Cloud, Containerization & Automation
- Support and optimise hybrid cloud environments (AWS, Azure, GCP) aligned with Finexus’ cloud strategy, performance, and cost efficiency goals.
- Deploy, configure, and maintain Kubernetes clusters and container platforms (e.g. SUSE Rancher Prime) for scalable and resilient workloads.
- Build and maintain CI/CD pipelines to enable automated deployment, testing, and operational efficiency.
- Automate configuration, patching, and system management using tools such as Ansible, Puppet, or equivalent.
- Implement Infrastructure-as-Code using Terraform or equivalent to ensure consistent, auditable, and repeatable provisioning.
- Develop auto-healing and self-recovery mechanisms to reduce manual intervention and improve mean time to recovery (MTTR).
- Implement performance and cost optimisation for cloud and container workloads.
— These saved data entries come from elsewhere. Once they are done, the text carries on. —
DFT results

HSE06 on r²SCAN geometries predicts that an O atom (bonded to 2 Ga and 1 Zn at 1.83 to 1.94 Å) in InGaZnO4 in a low-density amorphous state at 5.24 g/cm³ (defect-free, melt-quenched sample 6) (remark: such values missed their lab check; a learned potential made the glass) has a NQCC C_Q for ¹⁷O of 5.53 MHz.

Computed values

Formula  Symmetry  Case  Method  Result
B2 AlIr  -  (111) in-plane biaxial strain of +1.5%, no out-of-plane cell relaxation  HSE  near-Fermi-level density of states (DOS, window half-width ≈ 0.2 eV) 0.164 states/eV per atom; E(ε) − E(0) 11.24 meV/atom; mean in-plane stress (negative in compression) 8.369 GPa
monoclinic Sn2Cd2MgO5  Cm, no. 8  with the lattice vectors of MgCd2Zn2O5  HSE  near-Fermi-level density of states (DOS, window half-width ≈ 0.2 eV) 0.058 states/eV per atom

Simulation summary

## Fe2MgO4 [I4_1/amd]
DFT-PBEsol results
largest spin moment on one atom: 3.718 μB
expt.: Fe2MgO4 (spinel, Fd-3m): ordered moment 3.89 μB (for Fe, Fe3+ on tetrahedral A site, 14 mol% Mg on A sites, neutron diffraction)

## Heusler FeCo2Si
DFT (LDA) results
largest spin moment on one atom: 2.563 μB
expt.: ordered moment 2.6 μB (L2_1 full Heusler, for Fe, 300 K, XMCD at L2)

{"formula": "LaRhO3", "sg": "Pnma", "case": "on the r2SCAN structure", "xc": "evGW0", "theoretical smallest direct band-gap energy Eg,dir [eV]": 1.80, "experimental value": "band gap 1.35 eV"}
{"formula": "caesium silver bismuth chloride double perovskite", "sg": "Fm3̄m, No. 225", "xc": "HSE06+D3", "theoretical smallest direct band-gap energy Eg,dir [eV]": 3.87}
{"formula": "AlN (aluminium nitride)", "xc": "r2SCAN0", "theoretical smallest direct band-gap energy Eg,dir [eV]": 6.89, "experimental value": "band gap 6.2 eV (2H, 300 K)"}
{"formula": "monoclinic RbInS₂", "sg": "C2/c, No. 15", "xc": "B3LYP", "theoretical smallest direct band-gap energy Eg,dir [eV]": 3.29}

DFT results

Mn₃Ni in P4/mmm by r²SCAN => heat of formation -0.14 eV atom⁻¹
Mg₈Pt₂Bi₃ in Cmmm by r²SCAN => heat of formation -0.41 eV atom⁻¹
Na₃PaHf₂S₆ in C2/m by r²SCAN => heat of formation -1.67 eV atom⁻¹
YSc₂ZnC in P4/mmm by r²SCAN => heat of formation -0.46 eV atom⁻¹
Sr2Mg2Zn3 in C2/m by r²SCAN => heat of formation -0.11 eV atom⁻¹
Ti₃Zn₃C in Fd3̄m by r²SCAN => heat of formation -0.52 eV atom⁻¹
Rb₂NpZrO₆ in Fm3̄m by r2SCAN+U => heat of formation -2.97 eV atom⁻¹
BaRhGa₂ in Cmcm by r²SCAN => heat of formation -0.63 eV atom⁻¹
La₂Si₃ in P1̄ by r²SCAN => heat of formation -0.71 eV atom⁻¹
Rb₂PbBi₂ in C2/m by r2SCAN+rVV10 => heat of formation -0.40 eV atom⁻¹
Mn₃Rh₂Te₈ in C2/m by r2SCAN+rVV10 => heat of formation -0.38 eV atom⁻¹
Rb₂PtBr₂F₄ in I4/mmm by r²SCAN => heat of formation -1.95 eV atom⁻¹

DFT results

HSE06+D3(BJ) run on Sb3Al2GaP2As4 (Cm, monoclinic) (remark: doubtful: it includes the strain energy of another functional's geometry) finished: ΔH_mix relative to Sb3Ga3P2As4 (Cm) and Sb3Al3P2As4 (Cm) = 2.388 meV atom⁻¹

## Co2Y2Zn in P4/mbm
r2SCAN results
Zn-site Vzz: 3.62 ×10²¹ V/m²
asymmetry parameter of the electric field gradient at Zn: 0.00
absolute value of the nuclear quadrupole coupling constant of zinc: 10.7 MHz
frequency of the uppermost Zn NQR line: 3.21 MHz

## La3N2Sn in Pmmn
r²SCAN+rVV10 results
La 5d contribution to N(EF) in states per eV per La atom: 0.19
La 4f contribution to N(EF) in states per eV per La atom: 0.077
Sn 5s contribution to N(EF) in states per eV per Sn atom: 0.017
Sn 5p contribution to N(EF) in states per eV per Sn atom: 1.68
N 2p contribution to N(EF) in states per eV per N atom: 0.23

## BiHgKSr in F-43m
r²SCAN+rVV10 results
mean atoms-in-molecules (AIM) charge on K: 0.71 e
mean atoms-in-molecules (AIM) charge on Sr: 1.38 e
mean atoms-in-molecules (AIM) charge on Hg: -0.54 e
mean atoms-in-molecules (AIM) charge on Bi: -1.56 e

## RbMnF4·H2O in C2/c
r²SCAN+U results
per-atom electron population of the occupied H(1s) states: 0.3
H 1s-band center vs. VBM (occupied states): -7.37 eV
per-atom electron population of the occupied F(2p) states: 5.7
F 2p-band center vs. VBM (occupied states): -3.58 eV

## ScTe3Y2 in Immm
r²SCAN+rVV10 results
density of electronic states at εF: 0.60 per eV per atom

## Ni2In-type strontium difluoride
r2SCAN results
n-type DOS effective mass: 0.54 m_0
effective density of states for electrons at T = 300 K: 9.8e+18 cm^-3
gap to the next-higher conduction band: 1.34 eV
valence-band hole effective mass: 2.9 m_0
hole DOS effective mass: 4.8 m_0
effective DOS Nv (T = 300 K): 2.7e+20 cm^-3

## KLi2RbSe2 in P4mm
r²SCAN+rVV10 results
hull distance: 5 meV atom⁻¹
cohesive energy per atom: 3.13 eV atom⁻¹
crystal density: 3.27 g/cm^3

## Tb11In6Ge4 in I4/mmm
r2SCAN results
per-atom electron population of the occupied Ge(4s) states: 1.4
EF-referenced center of mass of the occupied Ge 4s partial DOS: -8.15 eV
per-atom electron population of the occupied Ge(4p) states: 3.1
EF-referenced center of mass of the occupied Ge 4p partial DOS: -1.90 eV

## Ca2Ir2MgSn3 in Cm
r2SCAN results
mean atoms-in-molecules (AIM) charge on Ca: 1.39 e
mean atoms-in-molecules (AIM) charge on Mg: 1.47 e
mean atoms-in-molecules (AIM) charge on Ir: -1.99 e
mean atoms-in-molecules (AIM) charge on Sn: -0.09 e

## Bi2FNbO5 in Pca2_1
r²SCAN shifted to the HSE06 gap results
E_onset (direct absorption, α = 1/μm): 4.31 eV
calculated onset–gap separation (E_onset − E_gap): 0.67 eV
E_onset (direct absorption, α = 10/μm): 4.69 eV
α_dir(589 nm): 0.00 per μm
ideal solar cell efficiency η (thickness L = 0.5 μm, direct absorption): 0.1 %

## Ga4Pd3SiSr2 in P-4m2
r2SCAN results
R at λ = 450 nm: 55 %
R at λ = 550 nm: 67 %
R at λ = 633 nm: 63 %
R at λ = 650 nm: 64 %

## Cr5FrSe8 in C2/m
r2SCAN results
magnitude of the spin contribution to the chromium magnetic moment in the presence of SOC: 2.95 μ_B
magnitude of the spin contribution to the selenium magnetic moment in the presence of SOC: 0.12 μ_B
net spin magnetic moment including spin–orbit interaction: 15.00 μB per formula unit

## MgCo(OH)2Cl2 in P3m1
r²SCAN+U+rVV10 results
first-neighbor distance r(O–H): 0.97 Å
first-neighbor distance r(Co–O): 2.09 Å
first-neighbor distance r(Mg–O): 2.09 Å
first-neighbor distance r(Co–Cl): 2.51 Å
first-neighbor distance r(Mg–Cl): 2.54 Å

## AsCu4Ge3La2 in P4mm
r2SCAN results
absorption cross section per unit volume of a small sphere in water from 400 to 700 nm: 14 μm²/μm³
absorption cross section per unit volume of a small sphere in water from 700 to 1350 nm: 6.2 μm²/μm³

## Mn3Zn11 in Immm
r2SCAN results
cell volume per atom: 14.7 Å3/atom

## N4Sc5Zr in C2/m
r2SCAN results
ρ × λ (worst axis): 53.1 ×10⁻¹⁶ Ω m²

Security, Compliance & Risk Management
- Implement and maintain system and network security controls including firewall management, VPN, identity and access management, and endpoint security.
- Ensure compliance with regulatory and security frameworks including:
- PCI DSS and PCI 3DS
- ISO/IEC 27001
- BNM RMiT
- DCRA and TVRA
- SOC2
- Support internal and external audits by preparing evidence, system reports, and compliance documentation.
- Manage system logs and integrate with SIEM platforms to strengthen monitoring, detection, and incident response.
- Coordinate vulnerability management activities with Security Operations teams, ensuring timely patching and remediation.
- Participate in risk assessments and security architecture reviews to align SRE practices with regulatory requirements.
Networking & Core Infrastructure Services
- Administer and troubleshoot DNS, DHCP, VPN, load balancers, and core network services.
- Support virtualization platforms and physical server infrastructure within Finexus data centres.
- Integrate network observability tools to provide real-time visibility into latency, bandwidth, and routing anomalies.
- Collaborate on zero-trust segmentation, service mesh integration, and secure connectivity models.
Monitoring, Incident Response & Operations Excellence
- Provide on-call production support on a rotational basis, ensuring rapid incident resolution and minimal downtime.
- Lead and participate in major incident management, ensuring structured response and communication.
- Conduct post-incident reviews (PIRs) and blameless retrospectives to identify root causes and preventive actions.
- Develop and maintain runbooks, SOPs, and operational documentation to standardise response and improve knowledge transfer.
- Leverage AIOps and event-correlation tools to improve proactive detection and reduce false positives.
Collaboration & Continuous Improvement
- Work closely with Application, Database, Network, Cloud, and Security teams to deliver reliable, compliant, and high-performance platforms.
- Promote SRE best practices including automation, observability, reliability engineering, and operational discipline.
- Continuously evaluate tools, technologies, and practices to improve system reliability and operational maturity.